The move was announced following FASB’s board meeting today.  

Both credit union trade groups, as well as credit unions themselves, have argued the new standard raises a host of compliance challenges for credit unions and more time is needed to prepare. Concerns have also been raised over how CECL will alter the financial standing of credit unions.

“While a formal Board vote is still to come, based on unanimous support at today’s meeting, a final standard delaying the CECL effective date until 2023 will become official in the coming weeks,” said Elizabeth Eurgubian, deputy chief advocacy officer and senior counsel with CUNA. “The CECL standard continues to be one of the biggest compliance challenges for credit unions, and CUNA has long called for additional time for credit unions to meet the standard. We appreciate the Board’s recognition of those challenges and we continue to advocate for sufficient compliance resources on behalf of credit unions.” 
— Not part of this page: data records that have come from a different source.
Calculated properties

CdHg4SeTe4 (R3m) was studied in optB88-vdW, where its cell volume per atom equals 36.1 Å^3/atom. Within r2SCAN meta-GGA, magnesium silver titanium sulfide (MgAg2TiS4) (I-4) (remark: doubtful) is found to have an average electron effective mass of 1.23 m_0. hafnium tantalum niobium carbide (HfTaNbC3) (Imm2) (-0.5% uniaxial strain along [100]) was studied in r2SCAN meta-GGA, where its average DOS within approximately ±0.2 eV of the Fermi level equals 0.281 states/eV per atom, its energy relative to the unstrained structure equals 0.469 meV per atom and its uniaxial stress (tension positive) equals -2.581 GPa. beryllium zinc sulfide (BeZn2S3) (Imm2) (at 3 GPa) was studied in DFT-LDA, where its frequency of the lowest Γ-point optical mode (negative values denote imaginary frequencies) equals 91.91 cm^-1, its direction-averaged optical dielectric constant equals 5.980 and its n_avg (long-wavelength limit, mean over directions) equals 2.445. Within HSE06 hybrid DFT, SrCa2Sb2 (P-3m1) is found to have a computed band gap E_g of 1.76 eV. Within Stillinger-Weber (force field), ordered Cd0.875Zn0.125Se (P3m1) is found to have a cell volume per atom of 27.0 Å^3/atom. ordered Ge0.1Sn0.9 (R3m) (+3% biaxial strain in the (0001) plane, other dimensions held) was studied in HSE06 hybrid DFT, where its computed band gap E_g equals 0.00 eV. Sc3HfCu2 intermetallic (P4/mmm) was studied in r2SCAN meta-GGA, where its average DOS within approximately ±0.2 eV of the Fermi level equals 0.842 states/eV per atom, its ħω_p (directional average) equals 3.724 eV, its ω_p (basal plane) equals 4.182 eV, its c-axis Drude plasma frequency equals 2.574 eV, its (ρλ)_avg over directions equals 12.65 10⁻¹⁶ Ω m² and its in-plane ρ_0 × λ (⊥ c) equals 10.19 10⁻¹⁶ Ω m².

Formula	Symmetry	System	expt.	Method	Result
TeO2Cl2	#43	-	-	r2SCAN0	calculated band gap 4.52 eV
Nb15Co	#65	-	-	PET-MAD-S 1.6 (machine-learned potential)	volume 17.6 Å³ per atom
bct Sn	I4/mmm	-	volume 29.51 Å³/atom (diffraction)	TPSS	volume 26.9 Å³ per atom
C15H7Cl2N4O2	#14	at 1 gigapascals	C15H7Cl2N4O2 (P21/c) at ambient pressure: volume 11.85 Å³/atom (293 K, diffraction)	r2SCAN+D3(BJ)	volume 10.7 Å³ per atom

First-principles data

Task: estimate the r²SCAN+rVV10 result for tetragonal Pt3RhNi2Al6 (space group I4mm) (remark: doubtful: the cell and its end members may not have kept one structure).
Answer: energy of mixing from Rh2NiAl3 and Pt2NiAl3 in the P4/mmm structure -4.091 meV/atom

Formula, Symmetry, Functional, Result, measured
NaSnCl3, Pna21, r²SCAN+rVV10, net magnetic moment 0.00 μB per atom, -
Cs2Mg2W3O12, P2_13, r²SCAN, formation energy -2.56 eV per atom, -
RbI2, P-1, rev-vdW-DF2, net magnetic moment 0.00 μB per atom, -
Zr4PdZn, Cmmm, r²SCAN, formation energy -0.34 eV per atom, -
HgIn, P4/mmm, PBE, density 9.78 g/cm³; energy above competing phases -1 meV/atom; cohesive energy 1.25 eV/atom; states at Fermi level 0.48 per eV per atom, -
IrTeI, C2/m, vdW-DF3-opt2, volume 27.3 Å³ per atom, -
Ga6S7, P3m1, HSE06, computed band gap 2.49 eV, -
S3O8, Cm, r²SCAN+rVV10, net magnetic moment 0.00 μB per atom, -
InGaPS, P-3m1, a fit to the RPA's screening (on r²SCAN's bands), inverse range of the screening 1.21 Å⁻¹, -
CaNi2Si, P63/mmc, r²SCAN, density 4.61 g/cm³; energy above competing phases -29 meV/atom; cohesive energy 4.56 eV/atom; states at Fermi level 0.54 per eV per atom, -
HfGe2Te5, Cmcm, HSE06, computed least direct gap 0.71 eV, -
BaAl2Te4, P4/nbm, r²SCAN+rVV10, density 4.75 g/cm³; energy above competing phases -69 meV/atom; cohesive energy 3.88 eV/atom, -
LaYAu, Pnma, PBEsol, density 8.50 g/cm³; states at Fermi level 1.14 per eV per atom, -
Th3Al2Si3H, P-62m, r²SCAN, phonon-limited resistivity at 300 K along the best direction in r2SCAN 35.34 μΩ cm; ratio of the highest to the lowest resistivity by direction in r2SCAN 1.33; phonon-limited resistivity at 77 K by Ziman's formula in r2SCAN 6.32 μΩ cm; rise of the phonon-limited resistivity with temperature at 300 K 0.38 % per K; Drude lifetime of the electrons at 300 K in r2SCAN 11.4 fs; plasma energy in r2SCAN 3.18 eV, -
NaGeP, P63mc, r²SCAN+rVV10, volume 21.3 Å³ per atom, -
Zr4CuP, I422, r²SCAN, density 6.76 g/cm³; cohesive energy 5.68 eV/atom; states at Fermi level 0.901 per eV per atom, -
AuGaS3, Pmma, HSE06+D3, computed least direct gap 0.96 eV; computed band gap with spin-orbit coupling 0.91 eV; density 5.73 g/cm³; energy above competing phases 72 meV/atom, -
LaRu2P2, I4/mmm, anisotropic Eliashberg theory in PBEsol, superconducting temperature by anisotropic Eliashberg theory 4.1 K, "superconducting temperature 4.1 K (by magnetisation measurements, on single crystals)"
beta-cuprous iodide, P-3m1, r²SCAN+D4, volume 26.5 Å³ per atom, CuI (F-43m): volume 27.74 Å³/atom (diffraction)
lead(II) molybdate, Cmcm, r²SCAN, "hole mass in the heaviest direction 8.37 mₑ; holes' distance to the next band at their edge 0.70 eV; electrons' least distance to the next band, among the states near their edge 0.08 eV; holes' least distance to the next band, among the states near their edge 0.46 eV", -
HgZnCl4, I-4, r²SCAN+rVV10, density 4.30 g/cm³; energy above competing phases 44 meV/atom; cohesive energy 2.37 eV/atom, -
SrSn3F8, P4mm, r²SCAN+rVV10, density 5.43 g/cm³; energy above competing phases 38 meV/atom; cohesive energy 4.49 eV/atom, -
Ca2(CN2)F2, P-3m1, HSE06, "electronic permittivity 2.54; lowest optical vibration at Γ 106 cm⁻¹; highest vibration at Γ, with the longitudinal shift 2255 cm⁻¹", -
tetragonal perovskite cesium strontium chloride, -, r²SCAN+rVV10, formation energy -2.69 eV per atom, -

Computed values

r²SCAN run on NiAs-type AlP (space group P63/mmc, No. 194), under 2 GPa pressure finished: lowest q = 0 optical phonon frequency ν_opt (minus sign if imaginary) = 191.8 cm^-1
r²SCAN run on Ga2STe2 (space group Imm2) finished: lowest q = 0 optical phonon frequency ν_opt (minus sign if imaginary) = 64.80 cm^-1, mean κ_lat (T = 300 K) = 6.821 W/mK, average κ_L at 300 K (isotopically pure) = 6.995 W/mK
EAM (force field) run on WFe5 (space group P-62m) finished: lowest q = 0 optical phonon frequency ν_opt (minus sign if imaginary) = 73.18 cm^-1
MACE-MPA-0+D3(BJ) (machine-learned potential) run on Sn3GeS2Se6 (space group P3m1, No. 156), (0001) biaxial strain, ε = -0.8% finished: lowest q = 0 optical phonon frequency ν_opt (minus sign if imaginary) = 15.37 cm^-1
PBEsol run on B19 WIr (space group Pmma), +0.8% biaxial strain in the (001) plane finished: lowest q = 0 optical phonon frequency ν_opt (minus sign if imaginary) = 93.66 cm^-1
HISS run on Ga2Ni2RuCuTa2 (space group C222, No. 21) finished: lowest q = 0 optical phonon frequency ν_opt (minus sign if imaginary) = 51.92 cm^-1
PET-OMat-S (machine-learned potential) run on AlIn4PAs4 (space group R3m, No. 160), -3% strain along [11-20], no Poisson relaxation finished: lowest q = 0 optical phonon frequency ν_opt (minus sign if imaginary) = 32.43 cm^-1
LDA run on ZrSeS (space group P2/m, No. 10) finished: lowest q = 0 optical phonon frequency ν_opt (minus sign if imaginary) = 77.10 cm^-1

Simulation summary

| Formula | Space group | Functional | Remark | Result |
|---|---|---|---|---|
| Ni2SiO5 | C2/m | HSE06 | - | volume 11.0 Å³ per atom |
| Mn$_5$Ir$_3$ | P$\bar{4}$m2, no. 115 | r2SCAN | - | self-consistent anisotropy field in r2SCAN 22.3 T; self-consistent magnetic hardness κ in r2SCAN 5.64; self-consistent bound on the energy product in r2SCAN 24 kJ/m³; magnetisation μ0M in r2SCAN 0.35 T |
| InNbWN$_4$ | P3m1, no. 156 | r2SCAN | - | energy of formation -0.54 eV per atom |
| Mn$_4$Ir$_2$Pd$_4$Si | I4mm, no. 107 | r2SCAN | - | volume 14.5 Å³ per atom |
| ordered CoIn$_{0.5}$Al$_{0.5}$O$_3$ | R3, no. 146 | r2SCAN+U | - | energy of formation -1.84 eV per atom |
| MnZn2 | I4/mmm | r2SCAN | the magnetic order is undecided | largest atomic moment 3.84 μB; magnetisation 1.03 T; size of the spin polarisation at Fermi level 30 %; lead of parallel spins over the best other order 8 meV per magnetic atom |
| Ba$_2$SnO$_3$ | P6$_3$/mcm, no. 193 | r2SCAN | - | density 6.01 g/cm³; energy above competing phases 273 meV/atom; cohesive energy 4.82 eV/atom |
| LaMg3N3 | Pc | r2SCAN | - | net moment 0.00 μB per atom |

Crystal, Symmetry, System, Method, Remark, Result, experimental value
PtHfSe2Te2, "P2/m, no. 10", -, PBE, doubtful, density of states within about 0.2 eV of the Fermi level 0.275 states/eV per atom, -
AlH3, R-3c, -2.25% biaxial strain in the (10-10) plane, PBEsol, without LO-TO splitting, top optical phonon 1962 cm⁻¹, -
Cd7HgS8 (cadmium mercury sulfide), "Cm, no. 8", (010) in-plane biaxial strain of +2%, PBEsol, -, volume 25 Å³ per atom, -
MgPb2Se2Te, "P-3m1, no. 164", [0001] axis strained uniaxially by +1.6%, PBEsol, without LO-TO splitting, top optical phonon 212 cm⁻¹, -
HfTiZr2O8 (hafnium titanium zirconium oxide), "I-42m, no. 121", [001] axis strained uniaxially by +0.75%, r2SCAN, -, mean transverse strain -0.129 %, -
Sc3AlGe (scandium aluminum germanide), "Pm-3m, no. 221", -, PBE, -, volume 25 Å³ per atom, -
Ba2SrPbO (barium strontium lead oxide), "P4/mmm, no. 123", (001) in-plane biaxial strain of +2.4%, PET-MAD-S 1.6 (machine-learned potential), -, "energy relative to the unstrained cell 8.068 meV/atom; mean in-plane stress, positive in tension 1.715 GPa", -
Ti4CN3, "Pmmm, no. 47", -, PBEsol, -, energy of formation -1.7 eV per atom, -
Nb (niobium), -, -, r2SCAN, -, bulk modulus 177 GPa, bulk modulus = 170.3 GPa (bcc)
zircon-type thulium vanadate, -, [110] axis strained uniaxially by +1%, PBE, -, volume 13 Å³ per atom, unstrained TmVO4 (I41/amd): volume = 12.66 Å³/atom (diffraction)
AlGa5N5P, "P3m1, no. 156", under +2.25% shear between [1-100] and [11-20], PBEsol, -, density of states within about 0.4 eV of the Fermi level 0.051 states/eV per atom; energy relative to the unstrained cell 1.803 meV/atom; shear stress 2.076 GPa, -
ZrTa2MoSi8 (zirconium tantalum molybdenum silicide), "C222, no. 21", -, PET-OMAD-S (machine-learned potential), -, shear modulus (Hill average) 112.7 GPa; Young's modulus (Hill average) 275.6 GPa, -
BVSi2, "R3m, no. 160", 8 GPa, revTPSS, -, density of states within about 0.2 eV of the Fermi level 0.437 states/eV per atom; mean Fermi velocity 4.790 10⁵ m/s, -
TiAu2 intermetallic, "I4/mmm, no. 139", +1.6% biaxial (001) strain at constant perpendicular cell length, PBEsol, -, calculated band gap 0.0 eV, -
Au4NF, "P-43m, no. 215", 5 GPa, PBEsol, -, calculated band gap 0.0 eV, -
MgHg2S2Se, P3m1, -, LDA, -, volume 25 Å³ per atom, -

DFT results

* RuCr2S5 in P-1: r2SCAN+rVV10 density 4.73 g/cm³, energy above competing phases 93 meV/atom, cohesive energy 4.54 eV/atom
* ordered Hg0.2Cd0.8S in I-4: HSE computed least direct gap 1.77 eV
* Ga2NiSb3 in P4/mmm: r2SCAN+rVV10 density 7.22 g/cm³, energy above competing phases 326 meV/atom, cohesive energy 3.13 eV/atom, states at Fermi level 0.50 per eV per atom
* CoMg2O4 in P4122: HSE volume 10 Å³ per atom
* ordered Ba0.5Sr0.5Hf0.5Ti0.5O3 in F-43m: r²SCAN net magnetic moment 0.0 μB per atom
* TiVO7N in P21/m: r2SCAN+rVV10 net magnetic moment 0.0 μB per atom
* Sn2BaO5 in Cmmm: r²SCAN computed band gap 1.3 eV
* Li4IrO4 in I4/m: r2SCANh computed band gap 2.3 eV
* Nb3Mg5O12 in R3c, (10-11) surface plane: GGA-PBEsol surface energy 1.4 J/m²
* Ru2TiTe6 in Pnnm, without spin polarization: r2SCAN+rVV10 density 7.41 g/cm³, cohesive energy 4.05 eV/atom, states at Fermi level 0.53 per eV per atom
* BiSbPo2Te in P21/m, start: HSE06: G₀W₀@HSE06 with spin-orbit coupling margin of the class by G0W0 0.19 eV, inversion energy by G0W0 (negative if inverted) -0.94 eV, lasting inversion energy by G0W0 -0.19 eV
* CoMn3Ta2 in R-3m, (10-14) surface plane: r²SCAN surface energy 2.8 J/m²
* Mn3Al2C in P4132: GGA-PBEsol shear modulus 108 GPa, Young's modulus 275 GPa
* silicon diiodide in R-3, (10-10) surface plane: r²SCAN surface energy 0.0 J/m²
* Zn2CoMnO4 in Pm, start: HSE06: DFT (HSE06) band gap of the HSE06 run from which G0W0 starts 1.22 eV
* Ni2O in Pn-3m, double counting: following, bands: r2scan, kelvin: 600: r2SCAN+DMFT at 600 K share of one kind of magnetic ion in the states at the poorer edge of the gap by DMFT 0.00 %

[transition-state theory on HSE06-D3(BJ)//r²SCAN+rVV10 with a CCSD(T) cluster correction] Si(001)-(2×1):H surface, apart from the reacting sites, reaction H* + Cl* → HCl(g) (recombinative desorption) at neighbouring atoms of two dimers in one row (Si-H and Ge-Cl), 2.36 nm² cell (remark: r2SCAN+rVV10 missed its lab check on barriers; a lower path may exist; the saddle may be that of another motion): log10 of the rate constant in s⁻¹ at 400 °C = -5.8, log10 of the rate constant in s⁻¹ at 600 °C = -1.1, log10 of the rate constant in s⁻¹ at 800 °C = 1.8, log10 of the rate constant in s⁻¹ at 1000 °C = 3.9
[transition-state theory on r²SCAN+rVV10] Si(111), with one H on each top Si atom, etch step (*Si)SiCl3 → *SiCl + SiCl2(g) (SiCl2 leaving), 1.15 nm² cell (remark: this method missed its lab check on barriers): log10 of the rate constant for crossing the barrier (in s⁻¹) at 25 °C = -19.1, log10 of the rate constant for crossing the barrier (in s⁻¹) at 250 °C = -5.2, log10 of the rate constant for crossing the barrier (in s⁻¹) at 600 °C = 2.2
[transition-state theory on HSE06-D3(BJ)//r²SCAN+rVV10] bare Si(001)-2×1 surface, reaction SiH4(g) → SiH3* + H* (dissociative adsorption; SiH3 goes to the C atom and H to the Si atom) at the two atoms of one dimer (bare Si and bare C), 2.36 nm² cell (remark: r2SCAN+rVV10 missed its lab check on barriers): log10 k_ads→TS (k in s⁻¹) at 1000 °C = 11.5
[transition-state theory on r²SCAN+rVV10] otherwise uncovered Si(001)-2×1 surface, one P atom buried just below the reacting site, reaction H* + H* → H2(g) (recombinative desorption) at the two atoms of one dimer (Si-H and Si-H), 2.36 nm² cell (remark: this method missed its lab check on barriers): log10 of the rate constant in s⁻¹ at 400 °C = -5.8, log10 of the rate constant in s⁻¹ at 600 °C = -1.3, log10 of the rate constant in s⁻¹ at 800 °C = 1.4, log10 of the rate constant in s⁻¹ at 1000 °C = 3.4
[transition-state theory on HSE06-D3(BJ)//r²SCAN+rVV10] α-cristobalite SiO2(101) with 4.9 single Si-OH groups per nm², reaction O-SiMe3* + WF6 → O-WF5* + SiMe3F (inhibitor's displacement; following O-H* + SiMe3(NMe2) → O-SiMe3* + HNMe2; the grafted Si is bonded to one O of the surface), 1.63 nm² cell (remark: not checked against measurements; a higher saddle may lie on the way): log10 k_ads→TS (k in s⁻¹) at 300 °C = -8.0, log10 k_ads→TS (k in s⁻¹) at 400 °C = -5.4
[transition-state theory on r²SCAN+rVV10] β-Si3N4(0001) with 6.0 OH and 6.0 NH per nm², etch step (*N)2(*NH)SiF + HF(g) + H2O(g) → (*N)(*NH)SiF2 + *NH + H2O(g) (HF breaking the Si-N back bond (to *N), with H2O as the proton's relay), 1.50 nm² cell (remark: this method missed its lab check on barriers; the surface is metastable, as it has a lower form): log10 k_ads→TS (s⁻¹) at 25 °C, adsorbed state as reactant = -8.3, log10 k_ads→TS (s⁻¹) at 250 °C, adsorbed state as reactant = 0.1, log10 k_ads→TS (s⁻¹) at 600 °C, adsorbed state as reactant = 4.4
[transition-state theory on RPBE//r²SCAN+rVV10] otherwise clean Ge(001)-2×1, reaction H* + H* → H2(g) (recombinative desorption) at the two atoms of one dimer (Ge-H and Ge-H), 2.56 nm² cell (remark: r2SCAN+rVV10 missed its lab check on barriers; a higher saddle may lie on the way; other bonds change too; the surface rearranged as it relaxed): log10 of the rate constant in s⁻¹ at 300 °C = -0.9, log10 of the rate constant in s⁻¹ at 400 °C = 1.3, log10 of the rate constant in s⁻¹ at 500 °C = 2.9
[transition-state theory on ωB97M-V//r²SCAN+rVV10] otherwise H-covered GaN(0001), reaction NH2* + H* → NH* + H2(g) (elimination from an adsorbed fragment; the group's H leaves with the other site's H) at two neighbouring top atoms (Ga-NH2 and Ga-H), H on three top atoms in four, 1.05 nm² cell (remark: not checked against measurements; the surface rearranged as it relaxed): log10 of the rate constant in s⁻¹ at 700 °C = 3.3, log10 of the rate constant in s⁻¹ at 900 °C = 5.0, log10 of the rate constant in s⁻¹ at 1100 °C = 6.3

Simulation summary

Formula & Space group & Theory & Calculated band gap [eV] \\
\hline
CoGeNiSi & Pm, monoclinic & WC & 0.0 \\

DFT results

Calculations on CsYIn2I2Br4 (P1) with DFT-LDA yield a m$_e$* of 0.47 m₀.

Calculated properties

crystal & space group & case & method & remark & maximum zone-center phonon frequency (no LO-TO splitting) [cm⁻¹] \\
\hline
Bi$_2$STe$_2$ & R$\bar{3}$m, #166 & under biaxial strain of +2.4% in the (0001) plane & PBEsol+D3(BJ) & without LO-TO splitting & 194 \\
TaMoSe4 & P-6m2 & +1% biaxial strain in the (0001) plane & PBE+D3(BJ) & without LO-TO splitting & 330 \\
Ba$_3$SeSi & P3m1, #156 & using the Sr$_3$SiSe cell parameters & DFT-PBE & without LO-TO splitting & 250 \\
N$_8$Pb$_3$Si$_3$ & R3, #146 & - & PET-OMat-S (machine-learned potential) & without LO-TO splitting & 902 \\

Simulation summary

[GFN1-xTB (tight binding)] NbW3SSe7 (P3m1), at 1.5 GPa: mean density of states in a window of roughly ±0.4 eV centred on E_F = 0.333 states/eV per atom
[AM05] CoLiMgPb (F-43m), on the lattice of LiMgPtPb: magnetic moment per atom = 0.15 μB/atom
[PBEsol] Ba2CoNbO6 (Fm-3m): E_f = -2.56 eV per atom
[OFR2] NRuTa (P4/nmm): mean density of states in a window of roughly ±0.2 eV centred on E_F = 0.671 states/eV per atom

Calculated properties

## Cu$_2$GaBS$_4$ (100) (I$\bar{4}$), slab thickness = 12.7 Å
DFT-PBEsol results
computed smallest direct gap: 1.306 eV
DFT results

When cerium yttrium cobalt silicide (CeYCo4Si4) [C2/m] (-2% equibiaxial strain in (001)) is calculated with PET-OMat-S (machine-learned potential), the E_strained − E_unstrained is 10.42 meV/atom and the avg. in-plane stress (+ = tension) is -5.775 GPa.
When magnesium zinc indium oxide (MgZnIn4O8) [F-43m] (-2% equibiaxial strain in (001)) is calculated with DFT-PBE, the E_strained − E_unstrained is 6.671 meV/atom and the avg. in-plane stress (+ = tension) is -3.929 GPa.
We ran DFT-PBE on the Ti-Nb-Co-Al compound Ti2NbCo2Al3 [Pmm2] (-2.4% uniaxial deformation along [100]) and found that its density of states N(E) averaged over approximately EF ± 0.2 eV is 0.902 states/eV per atom, its spin polarisation near the Fermi level is 12.70 %, its largest single-site spin moment (m_max) is 0.644 μ_B, its E_strained − E_unstrained is 2.992 meV/atom and its longitudinal stress in uniaxial tension (+) or compression (−) is -2.290 GPa.
We ran DFT-r2SCAN on manganese tantalum niobium oxide (Mn2TaNbO7) [Cmc21] and found that its largest single-site spin moment (m_max) is 4.580 μ_B.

Simulation summary

single Ru adatom on the Cu(100) surface whose outermost layer is one-quarter Ge; GGA-PBEsol (remark: the same calculation in r2SCAN+rVV10 missed its lab check on metal adatoms; the adatom is metastable, as it's lower once it enters or rearranges the surface; functionals disagree on its spin; the added element's arrangement is assumed); E_ads (vs. isolated atom, negative = bound) -4.693 eV
isolated Pt atom on Ru(0001) precovered with 1 ML of fcc-site H; rev-vdW-DF2 (remark: the same calculation in r2SCAN+rVV10 missed its lab check on metal adatoms; the adatom is metastable, as it's lower once it enters or rearranges the surface); E_ads (vs. isolated atom, negative = bound) -4.213 eV
a single Cu adatom on Co(0001) with a quarter monolayer of C; r2SCAN+rVV10 (remark: this method missed its lab check on metal adatoms; the added element's arrangement is assumed); E_ads (vs. isolated atom, negative = bound) -4.140 eV
a single Ti adatom on Mo(100); r2SCAN+rVV10 (remark: this method missed its lab check on metal adatoms; the slab's magnetism may be an artefact); E_ads (vs. isolated atom, negative = bound) -5.264 eV
single Pd atom adsorbed on W(110); RPBE (remark: the same calculation in r2SCAN+rVV10 missed its lab check on metal adatoms); E_ads (vs. isolated atom, negative = bound) -4.019 eV
single Ru atom adsorbed on the Ta(110) surface at a biaxial tensile strain of 1.5%; GGA-PBEsol (remark: the same calculation in r2SCAN+rVV10 missed its lab check on metal adatoms); E_ads (vs. isolated atom, negative = bound) -7.791 eV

NCUA Board Chairman Rodney Hood supported FASB's decision.

“I am glad the Financial Accounting Standards Board chose the prudent course of delaying CECL until 2023," said Hood. "This will give more time for credit unions to implement the standard. The NCUA plans to phase in the capital impact of the new standard, which will provide relief to credit unions that could see large increases in their loan-loss reserves. We look forward to working with FASB to ensure credit unions get any necessary education and training assistance to implement the new standard.”